The PR Polaroid Test 📸

Another lifetime ago, before I got started in PR and influencer marketing, I was a copywriter for various tech startups — and back then, a lot of my work was in SaaS.

If you’ve ever worked in SaaS, then you know how easy it is to get caught up in the platform’s features, product updates and bells and whistles of what the product does. You also know how notoriously difficult it is to engaging copy for SaaS.

(Especially if the CEO/founder is also an engineer… IYKYK).

But features, product updates, etc.– they aren’t interesting. Not to investors. Not to the media. Not even to your ideal customer.

They’ll never replace the need for an actual…story.

This is why I developed the “Polaroid Test” to make sure that the sales and marketing copy (and later the PR messaging) was not falling into irrelevant minutiae – but into a story that the media would want to tell, and that ideal customers and investors would want to engage with.

15 years later it’s still one of the best “tests” to use when writing media pitches, press releases, anything that requires a “story beyond the story.”

Hint: Which is anything sales, marketing, or PR related. Unless you are writing a user’s manual, the Polaroid test is applicable.

So here’s the simple exercise I still do today (myself, and with my team at Pink Shark PR do when pitching).

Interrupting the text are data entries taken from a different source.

Relaxed surfaces of HgBa2CuO4 (P4/mmm)

Miller indices refer to the conventional cell with roughly a = 3.9 Å, c = 9.6 Å. A slab's termination, or an adsorbate's site, needn't be the most stable one. Unless it was free, the lattice is the bulk crystal's, which may come from another functional.

A (110) slab (16 Ba, 8 Cu, 8 Hg and 32 O atoms), relaxed in r2SCAN:
64
Lattice="5.489 0 0 0 19.3153 0 0 0 26.778" pbc="T T F"
O 1.313 4.829 8.16
O 1.313 14.486 8.16
Ba 0.101 2.907 9.23
Ba 0.101 6.751 9.23
Ba 0.101 12.564 9.23
Ba 0.101 16.409 9.23
Cu 2.625 4.829 9.384
Cu 2.625 14.486 9.384
Hg 2.769 0 9.512
O 2.765 1.969 9.514
O 2.765 7.689 9.514
Hg 2.769 9.658 9.512
O 2.765 11.626 9.514
O 2.765 17.347 9.514
O 4.217 4.829 10.398
O 4.217 14.486 10.398
O 1.385 4.829 10.829
O 1.385 14.486 10.829
Hg 0.008 0 11.978
O 0.014 1.979 11.988
Ba 2.737 2.885 12.045
Cu 5.428 4.829 12.029
Ba 2.737 6.773 12.045
O 0.014 7.679 11.988
Hg 0.008 9.658 11.978
O 0.014 11.636 11.988
Ba 2.737 12.542 12.045
Cu 5.428 14.486 12.029
Ba 2.737 16.431 12.045
O 0.014 17.336 11.988
O 3.959 4.829 13.289
O 3.959 14.486 13.289
O 1.214 4.829 13.489
O 1.214 14.486 13.489
Ba 5.481 2.885 14.733
Cu 2.683 4.829 14.749
Ba 5.481 6.773 14.733
Ba 5.481 12.542 14.733
Cu 2.683 14.486 14.749
Ba 5.481 16.431 14.733
Hg 2.752 0 14.8
O 2.758 1.979 14.79
O 2.758 7.679 14.79
Hg 2.752 9.658 14.8
O 2.758 11.636 14.79
O 2.758 17.336 14.79
O 4.13 4.829 15.949
O 4.13 14.486 15.949
O 1.472 4.829 16.38
O 1.472 14.486 16.38
Hg 0.024 0 17.266
O 0.02 1.969 17.264
O 0.02 7.689 17.264
Hg 0.024 9.658 17.266
O 0.02 11.626 17.264
O 0.02 17.347 17.264
Cu 5.369 4.829 17.394
Cu 5.369 14.486 17.394
Ba 2.846 2.907 17.548
Ba 2.846 6.751 17.548
Ba 2.846 12.564 17.548
Ba 2.846 16.409 17.548
O 4.057 4.829 18.618
O 4.057 14.486 18.618

A (110) slab (16 Ba, 8 Cu, 8 Hg and 32 O atoms), relaxed in r2SCAN with the first 32 atoms held:
64
Lattice="5.489 0 0 0 19.3153 0 0 0 25.4057" pbc="T T F"
O 1.372 4.829 10.644
O 4.117 4.829 10.644
O 1.372 14.486 10.644
O 4.117 14.486 10.644
Hg 2.744 0 12.017
O 2.744 1.977 12.017
Ba 0 2.935 12.017
Cu 2.744 4.829 12.017
Ba 0 6.723 12.017
O 2.744 7.681 12.017
Hg 2.744 9.658 12.017
O 2.744 11.635 12.017
Ba 0 12.592 12.017
Cu 2.744 14.486 12.017
Ba 0 16.381 12.017
O 2.744 17.338 12.017
O 1.372 4.829 13.389
O 4.117 4.829 13.389
O 1.372 14.486 13.389
O 4.117 14.486 13.389
Hg 0 0 14.761
O 0 1.977 14.761
Ba 2.744 2.935 14.761
Cu 0 4.829 14.761
Ba 2.744 6.723 14.761
O 0 7.681 14.761
Hg 0 9.658 14.761
O 0 11.635 14.761
Ba 2.744 12.592 14.761
Cu 0 14.486 14.761
Ba 2.744 16.381 14.761
O 0 17.338 14.761
O 1.242 4.829 8.08
O 4.247 4.829 8.08
O 1.242 14.486 8.08
O 4.247 14.486 8.08
Ba 2.744 2.95 9.077
Ba 2.744 6.707 9.077
Ba 2.744 12.608 9.077
Ba 2.744 16.365 9.077
Cu 0 4.829 9.348
Cu 0 14.486 9.348
Hg 0 0 9.577
O 0 1.963 9.568
O 0 7.694 9.568
Hg 0 9.658 9.577
O 0 11.621 9.568
O 0 17.352 9.568
O 1.27 4.829 16.283
O 4.219 4.829 16.283
O 1.27 14.486 16.283
O 4.219 14.486 16.283
Hg 2.744 0 17.315
O 2.744 1.982 17.32
Ba 0 2.825 17.324
Ba 0 6.833 17.324
O 2.744 7.676 17.32
Hg 2.744 9.658 17.315
O 2.744 11.639 17.32
Ba 0 12.483 17.324
Ba 0 16.49 17.324
O 2.744 17.334 17.32
Cu 2.744 4.829 17.454
Cu 2.744 14.486 17.454

A (101) slab (12 Ba, 6 Cu, 6 Hg and 24 O atoms), relaxed in r2SCAN with the first 16 atoms held:
48
Lattice="7.7626 0 0 0 10.4084 0 0 0 25.5406" pbc="T T F"
Ba 1.941 0.552 11.532
Ba 5.822 0.552 11.532
O 0 5.679 11.501
O 3.881 5.679 11.501
O 0 2.31 12.239
O 3.881 2.31 12.239
Hg 0 7.514 12.239
Hg 3.881 7.514 12.239
Ba 1.941 4.067 12.945
Ba 5.822 4.067 12.945
O 0 9.348 12.976
O 3.881 9.348 12.976
Cu 0 1.586 14.039
O 1.941 1.586 14.039
Cu 3.881 1.586 14.039
O 5.822 1.586 14.039
Ba 1.941 2.092 8.073
Ba 5.822 2.092 8.073
O 0 7.122 8.46
O 3.881 7.122 8.46
O 0 3.668 8.559
O 3.881 3.668 8.559
Hg 0 9.021 8.824
Hg 3.881 9.02 8.824
O 0 0.554 9.266
O 3.881 0.553 9.266
Ba 1.941 5.606 9.328
Ba 5.822 5.606 9.328
O 1.941 3.039 10.424
O 5.822 3.039 10.424
Cu 0 3.057 10.419
Cu 3.881 3.057 10.419
O 0 4.027 15.173
O 3.881 4.027 15.173
Ba 1.941 9.392 15.184
Ba 5.822 9.392 15.184
Hg 0 5.969 15.625
Hg 3.881 5.968 15.624
O 0 0.933 15.856
O 3.881 0.933 15.856
O 0 7.869 15.964
O 3.881 7.869 15.963
Ba 1.941 2.569 16.494
Ba 5.822 2.569 16.494
Cu 0 0.179 17.624
Cu 3.881 0.179 17.624
O 1.941 0.261 17.798
O 5.822 0.261 17.798

A (102) slab (16 Ba, 8 Cu, 8 Hg and 32 O atoms), relaxed in r2SCAN:
64
Lattice="7.7626 0 0 3.8813 12.3906 0 0 0 27.9008" pbc="T T F"
O 7.763 0.369 8.15
O 3.881 3.366 8.686
Ba 1.895 1.644 9.074
Ba 5.867 1.644 9.074
O 7.763 3.353 9.166
Cu 3.881 11.396 9.345
O 5.912 11.333 9.433
O 9.613 11.333 9.433
Cu 7.763 11.248 9.522
Hg 3.881 5.091 9.568
Hg 7.763 5.168 9.811
Ba 5.803 8.693 9.813
Ba 9.722 8.693 9.813
O 3.881 6.833 10.552
O 7.763 6.972 10.632
O 3.881 10.08 10.868
O 7.763 10.027 10.992
O 3.881 1.003 11.288
O 7.763 1.001 11.416
Ba 5.809 11.595 12.166
Ba 9.716 11.595 12.166
Hg 3.881 2.632 12.41
Cu 3.881 8.885 12.435
O 5.827 8.875 12.444
O 9.698 8.875 12.444
Hg 7.763 2.662 12.477
Cu 7.763 8.834 12.465
Ba 1.955 6.18 12.754
Ba 5.807 6.18 12.754
O 3.881 4.239 13.575
O 7.763 4.31 13.587
O 3.881 7.661 13.933
O 7.763 7.627 13.968
O 3.881 10.977 14.314
O 7.763 11.049 14.326
Ba 5.837 9.108 15.147
Ba 9.689 9.108 15.147
Hg 7.763 0.235 15.424
Cu 3.881 6.454 15.436
Hg 3.881 0.265 15.491
O 5.817 6.413 15.457
Cu 7.763 6.403 15.466
O 9.708 6.413 15.457
Ba 1.928 3.692 15.735
Ba 5.835 3.692 15.735
O 7.763 1.896 16.484
O 3.881 1.894 16.613
O 3.881 5.261 16.909
O 7.763 5.208 17.033
O 3.881 8.316 17.269
O 7.763 8.455 17.348
Ba 5.841 6.595 18.088
Ba 9.684 6.595 18.088
Hg 3.881 10.12 18.09
Hg 7.763 10.196 18.333
Cu 3.881 4.04 18.379
O 2.031 3.954 18.468
O 5.732 3.954 18.468
Cu 7.763 3.891 18.556
O 3.881 11.935 18.735
Ba 1.895 1.253 18.827
Ba 5.867 1.253 18.827
O 7.763 11.922 19.215
O 7.763 2.528 19.751

A (111) slab (16 Ba, 8 Cu, 8 Hg and 32 O atoms), relaxed in r2SCAN:
64
Lattice="10.4084 0 0 2.8947 10.5894 0 0 0 26.3598" pbc="T T F"
O 8.345 5.681 7.895
Ba 6.81 3.512 8.445
Cu 6.898 6.705 8.471
Ba 8.427 9.421 8.468
O 7.198 0.882 8.888
Hg 10.035 5.805 8.978
O 6.198 8.249 9.187
O 4.595 3.104 9.34
O 3.945 0.297 9.357
Hg 9.03 0.329 9.384
O 5.544 5.589 9.361
Ba 2.275 2.13 9.85
Ba 3.679 7.548 9.866
O 3.328 10.372 9.888
O 11.71 5.888 9.979
Cu 6.035 9.687 10.535
Cu 4.595 4.459 10.561
O 8.739 8.876 11.111
Ba 5.579 1.328 11.154
O 7.225 3.734 11.245
Ba 7.035 6.597 11.384
Hg 9.071 3.219 11.718
Hg 10.576 8.454 11.733
O 3.75 3.253 11.841
O 4.486 5.876 11.829
O 5.249 8.49 11.826
O 3.047 0.573 11.861
O 10.913 2.721 12.23
O 12.391 8.059 12.421
Ba 2.015 5.189 12.534
Ba 3.476 10.404 12.589
Cu 3.042 2.018 13.17
Cu 4.472 7.309 13.189
Ba 5.498 4.138 13.826
Ba 6.932 9.513 13.771
O 5.531 1.268 13.939
O 7.009 6.606 14.13
O 2.265 0.837 14.534
O 3.027 3.451 14.531
O 3.763 6.074 14.519
O 4.467 8.754 14.498
Hg 7.346 0.872 14.627
Hg 8.851 6.108 14.642
Ba 10.887 2.73 14.975
O 10.697 5.593 15.115
O 9.183 0.45 15.249
Ba 12.343 7.999 15.206
Cu 2.918 4.868 15.799
Cu 4.373 10.229 15.825
O 6.212 3.439 16.381
Ba 3.835 1.779 16.494
Ba 5.239 7.197 16.51
O 7.08 9.544 16.471
O 1.969 3.738 16.999
O 2.918 6.223 17.02
O 3.569 9.03 17.003
Hg 8.892 8.997 16.976
O 1.315 1.078 17.172
Hg 7.887 3.522 17.381
O 10.724 8.444 17.472
Cu 11.024 2.622 17.888
Ba 11.112 5.814 17.914
Ba 12.389 10.495 17.891
O 9.577 3.646 18.465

1. Take a mental “Polaroid” picture of your customer’s day before they met you. What does it look like? Where are they struggling? What is bothering them? Where do those struggles eat into their day, their happiness, their time with family? Where does a life without YOU (your innovation, product, way of thinking) make their life harder, bleaker, more stressful, not as efficient? Get the image clear in your mind, and jot down what you see on paper. It’s very helpful to assign an actual character to this exercise.

2. Now take that same character, and take a snapshot of their lives 24 hours after using your product, 24 days later, 24 months later. What do their lives look like? How are they more productive at work? How are you putting time back into their lives? Where else does your innovation enrich aspects of their lives/days/families. How do they feel? Get the image clear in your head and jot down what you see on paper. What are the biggest differences in image no.1 vs image no. 2?

3. Take it one step further. Remember, the more you can connect your media-facing story to what society needs, the stronger of a pitch you have. What is the ripple effect here? How does your product, leadership, innovation change the industry for the better. Where do you promote change where we’ve needed it — and why is that important?

Once you have all “Polaroid” snapshots you’re ready to begin crafting a relevant story that will hit a “headline” grand slam for customers, media, and investors.